A couple of weeks ago I got into PIC microcontroller programming. My current project involves some PIC firmware development, and while I won't be directly involved in that, I wanted to learn enough about the process that I could make some intelligent decisions about it. (I'm supposedly directing this effort.)
I bought the "PICkit 1 Flash Starter Kit" from Microchip. It includes a programmer/testing board, a couple of PIC microcontrollers (a PIC12f675 and a PIC16F684), and some tutorials and documentation. I also bought Programming and Customizing PICmicro Microcontollers by Myke Predko. Using these and a few little tidbits from the web, I've written the traditional "flashing LED" program, and also a 7-segment LED controller program.
So far, I've written PIC code in assembly language. The PIC's instruction set is very small, with only 35 instructions, so I picked it up pretty quick. There are some differences between programming for PICs and for other microprocessors, mostly related to lack of RAM, register bank switching, and the separate code/data spaces, but it's not too hard once you learn the techniques. It's nice to get back into this kind of low-level programming.
When my programs get too complex for assembly, I'll probably give PicForth a try. There are C compilers and other languages for the PIC, but I'd prefer to stay as low-level as I can.

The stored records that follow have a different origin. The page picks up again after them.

GGA-PBEsol run on Ca-Cu-Cd compound Ca5Cu2Cd (I4/mcm, tetragonal), neutral copper vacancy, 32-atom cell finished: density of states within about 0.4 eV of the Fermi level = 0.757 states/eV per atom
HSE run on Mg-Pt-Pd compound MgPt6Pd (Fm-3m, cubic) finished: density of states within about 0.4 eV of the Fermi level = 0.734 states/eV per atom
GGA-PBEsol run on Sc2Al3Si2 (scandium aluminum silicide) (C2/m, monoclinic) finished: density of states within about 0.4 eV of the Fermi level = 0.309 states/eV per atom, shear modulus (Hill average) = 76.01 GPa, Young's modulus (Hill average) = 182.3 GPa, highest zone-centre vibration of the computed cell = 449.2 cm⁻¹, Poisson's ratio (Hill average) = 0.199, longitudinal speed of sound in a polycrystal = 7.916 km/s
v2-sregTM run on MgIrP (magnesium iridium phosphide) (P21/c, monoclinic) finished: density of states within about 0.4 eV of the Fermi level = 0.215 states/eV per atom
r2SCAN+rVV10 run on Ta2NbMoTe8 (Imm2), P substituting for Te (site 4 of 4), 3.12% P (remark: doubtful: the cells may differ in a second way, such as a distortion that only some of them made, so their differences needn't come from the stated change) finished: density of states within about 0.4 eV of the Fermi level = 0.558 states/eV per atom
OFR2 run on MgIrAgIn (F-43m), neutral Ir vacancy, 32-atom cell finished: density of states within about 0.4 eV of the Fermi level = 0.359 states/eV per atom
GGA-PBEsol run on Ni2Co2GeSi3 (Pm, monoclinic) finished: density of states within about 0.4 eV of the Fermi level = 0.358 states/eV per atom
r2SCAN+rVV10 run on Ti-Ta-Mo compound Ti2TaMo2 (R-3m, rhombohedral), neutral tantalum-on-titanium antisite, 35-atom cell finished: density of states within about 0.4 eV of the Fermi level = 1.024 states/eV per atom
r²SCAN run on Fe-Ga compound Fe3Ga (Pm-3n, cubic), neutral gallium vacancy, 32-atom cell finished: density of states within about 0.4 eV of the Fermi level = 0.646 states/eV per atom, spin polarisation near the Fermi level = -44.64 %, net spin moment of the cell = 62.12 μB, largest spin moment on one atom = 2.810 μB
r2SCAN+rVV10 run on γ′-Ni3Al (Pm-3m) finished: density of states within about 0.4 eV of the Fermi level = 0.607 states/eV per atom, spin polarisation near the Fermi level = -50.65 %, largest spin moment on one atom = 0.346 μB [measured: ordered moment 0.075 μB (cubic Cu3Au type (L1_2), for Ni, magnetisation)]
r²SCAN run on A15 Nb3Ge, scandium on the niobium site, 8.33% Sc finished: density of states within about 0.4 eV of the Fermi level = 0.999 states/eV per atom
r²SCAN run on Ir-Co-Ag-Cu compound IrCo3Ag3Cu (P-4m2, tetragonal) finished: density of states within about 0.4 eV of the Fermi level = 0.682 states/eV per atom, spin polarisation near the Fermi level = -61.74 %, largest spin moment on one atom = 2.094 μB
HSE run on Pd5Au2Ag (Pbam), neutral Au vacancy, 32-atom cell finished: density of states within about 0.4 eV of the Fermi level = 0.596 states/eV per atom
BLYP run on Ta-Ru compound Ta3Ru (Pm-3n, cubic), neutral interstitial nitrogen, 32-atom cell finished: density of states within about 0.4 eV of the Fermi level = 0.643 states/eV per atom
AM05 run on B2 MnPd (Pm-3m) (remark: not the ground state) finished: density of states within about 0.4 eV of the Fermi level = 0.592 states/eV per atom, spin polarisation near the Fermi level = -44.65 %, largest spin moment on one atom = 3.876 μB [measured: MnPd (CuAuI type, P4/mmm): ordered moment 4.4 μB (for Mn, 298 K, neutron diffraction)]
DFT-LDA run on Ge3Si (R-3), Mn substituting for Si, 1 in 16 finished: density of states within about 0.4 eV of the Fermi level = 0.180 states/eV per atom, spin polarisation near the Fermi level = -0.65 %, net spin moment of the cell = 3.701 μB, largest spin moment on one atom = 3.755 μB
HISS run on Zr-Pd-Sn compound Zr6PdSn2 (P31m, trigonal), bismuth on the tin site, 1 in 6 finished: density of states within about 0.4 eV of the Fermi level = 0.611 states/eV per atom
HSEsol run on Cr-Zn compound CrZn6 (I4/mmm, tetragonal), indium on the zinc site (site 1 of 2), 1 in 24 finished: density of states within about 0.4 eV of the Fermi level = 0.258 states/eV per atom, net spin moment of the cell = 0.093 μB, largest spin moment on one atom = 3.328 μB
DFT-LDA run on HfZrB4 (hafnium zirconium boride) (P6/mmm, hexagonal), titanium on the zirconium site, 1 in 4 finished: density of states within about 0.4 eV of the Fermi level = 0.101 states/eV per atom
r²SCAN run on Ce-Pt-In compound CePt4In (F-43m, cubic) finished: density of states within about 0.4 eV of the Fermi level = 1.274 states/eV per atom
DFT-LDA run on Mo3TiSe2Te6 (P3m1, trigonal), antimony on the molybdenum site (site 2 of 3), 11.1% Sb finished: density of states within about 0.4 eV of the Fermi level = 0.455 states/eV per atom
HSE run on Fe2Ni7 (P-31m), neutral Ni-on-Fe antisite, 27-atom cell finished: density of states within about 0.4 eV of the Fermi level = 0.315 states/eV per atom, spin polarisation near the Fermi level = -51.63 %, net spin moment of the cell = 34.53 μB, largest spin moment on one atom = 3.362 μB
rVV10 run on TaW3S2Se6 (Pmm2), Cl substituting for Se (site 1 of 3), 1 in 12 finished: density of states within about 0.4 eV of the Fermi level = 0.295 states/eV per atom
vdW-DF2 run on Sc-Ni-Li-Al compound ScNiLiAl (Imm2, orthorhombic) finished: density of states within about 0.4 eV of the Fermi level = 0.797 states/eV per atom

Calculated properties

An O atom (bonded to 2 In and 1 Ga; 3.88 Å from the defect) at interstitial H (charge -1; as a hydroxyl; nearest metals Ga at 2.5 Å, In at 2.7 Å, Ga at 3.2 Å, In at 3.2 Å and Ga at 3.5 Å) in amorphous multicomponent oxide with In, Ga and Zn cations in a mole ratio of 2:2:1 was studied in HSE06 on r2SCAN geometries (remark: such values missed their lab check; a learned potential made the glass; it may ionize in a larger cell; metals trap two of the electrons, and in HSE06 such forms are almost never as stable as charge +1; includes a lasting rearrangement of the glass; the sign means little, as η is near 1), where its ¹⁷O quadrupole coupling C_Q (eQV_zz/h) equals -5.54 MHz. the gas-phase ion-pair formation e⁻ + MoF4(NH2) → MoF3(NH2)⁺ + F⁻ + e⁻ was studied in ωB97M-V//ωB97X-D3(BJ) (remark: not checked against measurements), where its thermochemical onset at 0 K equals 9.44 eV. Li and Y co-doped wurtzite ZnO (16.7% and 16.7% of cation sites, respectively) (fully relaxed, single Zn32Li8Y8O48 SQS, single domain) was studied in r2SCAN+rVV10 (remark: this method missed its lab check), where its piezoelectric strain constant d33 equals 22.7 pm/V, its piezoelectric strain constant d31 equals -10.2 pm/V, its piezoelectric strain constant d15 equals -11.7 pm/V and its d33,f piezo coefficient of a clamped thin film (c-axis direction) equals 10.87 pm/V. a Ga dangling bond (two As and one O neighbours) near the interface of Al2O3 on Ga-terminated GaAs(001) (0.5 Å into the GaAs from interface 2, the lower cation-terminated (001) face of GaAs against Al2O3, total charge +1, reaction: Ga-H + H on an anion → bare Ga + H2) was studied in r2SCAN meta-GGA (remark: one path at one site in one model; not checked against measurements), where its activation energy of the forward reaction equals 0.77 eV, its reverse reaction barrier equals 0.28 eV and its reaction energy ΔE_r (E_FS − E_IS) equals 0.50 eV. An O atom (bonded to 2 In and 2 Ga at 1.85 to 2.52 Å) in amorphous InGaZnO4 generated with a cooling rate of 3 K/ps (defect-free, melt-quenched sample 4) was studied in HSE06 on r2SCAN geometries (remark: such values missed their lab check; a learned potential made the glass; the sign means little, as η is near 1), where its ¹⁷O quadrupole coupling C_Q (eQV_zz/h) equals 2.24 MHz. the TS for the homogeneous vapor-phase exchange of ligands that converts TiBr4 and SiH2Cl2 into TiBr3Cl and SiH2BrCl (singlet pathway) was studied in ωB97X-D3(BJ), where its magnitude of ν_imag equals 133 cm^-1 and its Hirshfeld charge of the first reactant fragment equals 0.02 e. Within r2SCAN meta-GGA, a dangling bond on an N atom bonded to two Si and one Ga, near Si3N4/polar-Al0.25Ga0.75N interfaces (1.1 Å into the amorphous Si3N4 from interface 1, the metal face, (0001), of Al0.25Ga0.75N against Si3N4, total charge 0, reaction: N• + H2 → N-H + H) (remark: one path at one site in one model; the released atom ends up bonded, not free; not checked against measurements) is found to have an initial-state energy relative to the isolated neutral dangling bond and gas-phase H2 of 1.83 eV, a final-state energy relative to the isolated neutral dangling bond and gas-phase H2 of 0.13 eV and a reaction energy from isolated reactants to isolated products of 0.64 eV. Within scalar-relativistic r2SCAN, a free pair of neutral sodium and copper atoms (energetically most favorable electronic state identified) is found to have an energy spacing of the two most stable electronic configurations identified at an interatomic distance of 0.6 Å of 0.53 eV, an energy spacing of the two most stable electronic configurations identified at an interatomic distance of 0.7 Å of 0.12 eV, an energy spacing of the two most stable electronic configurations identified at an interatomic distance of 0.8 Å of 0.06 eV, an energy spacing of the two most stable electronic configurations identified at an interatomic distance of 0.9 Å of 0.20 eV, an energy spacing of the two most stable electronic configurations identified at an interatomic distance of 1 Å of 0.58 eV and an energy spacing of the two most stable electronic configurations identified at an interatomic distance of 1.1 Å of 0.95 eV.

{"formula": "Ni2Ga", "sg": "P63/mmc", "case": "r2SCAN structure", "xc": "PBEsol + Boltzmann transport with a constant mean free path", "remark": "the same calculation in r2SCAN missed its lab check; the lattice has imaginary phonons at 295 K in one or more functionals; so anisotropic that a polycrystal's value can lie far from the mean", "apparent carrier density 1/(e·abs(⟨RH⟩)) at 295 K [×10²² cm⁻³]": 19.2, "Hall mobility μH at 295 K per nanometer of mean free path [cm²/Vs]": 0.276}
{"formula": "LuNi", "sg": "Pnma", "case": "r2SCAN structure, axes b < c < a", "xc": "PBEsol + Boltzmann transport with a constant mean free path", "remark": "the same calculation in r2SCAN missed its lab check; so anisotropic that a polycrystal's value can lie far from the mean", "apparent carrier density 1/(e·abs(⟨RH⟩)) at 295 K [×10²² cm⁻³]": 14.1, "Hall mobility μH at 295 K per nanometer of mean free path [cm²/Vs]": 0.325}
{"formula": "Ni3Te2", "sg": "P21/m", "case": "r2SCAN structure, axes b < a < c", "xc": "LAK + Boltzmann transport with a constant mean free path", "remark": "the same calculation in r2SCAN missed its lab check", "apparent carrier density 1/(e·abs(⟨RH⟩)) at 295 K [×10²² cm⁻³]": 5.69, "Hall mobility μH at 295 K per nanometer of mean free path [cm²/Vs]": 0.677}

I notice that PicForth doesn't support the controllers that I have, so I may have to play around with its code generator a bit.
Wiring the PIC into circuits on the Learning Lab breadboard is helping me get back into the electronics study. It's easier for me to write code than to figure out how to wire together a bunch of resistors, capacitors, and transistors, but once I've got the circuit working I can play with replacing some of the PIC functions with electronic components, and vice versa.
So now I have something to do while my helicopter batteries are recharging.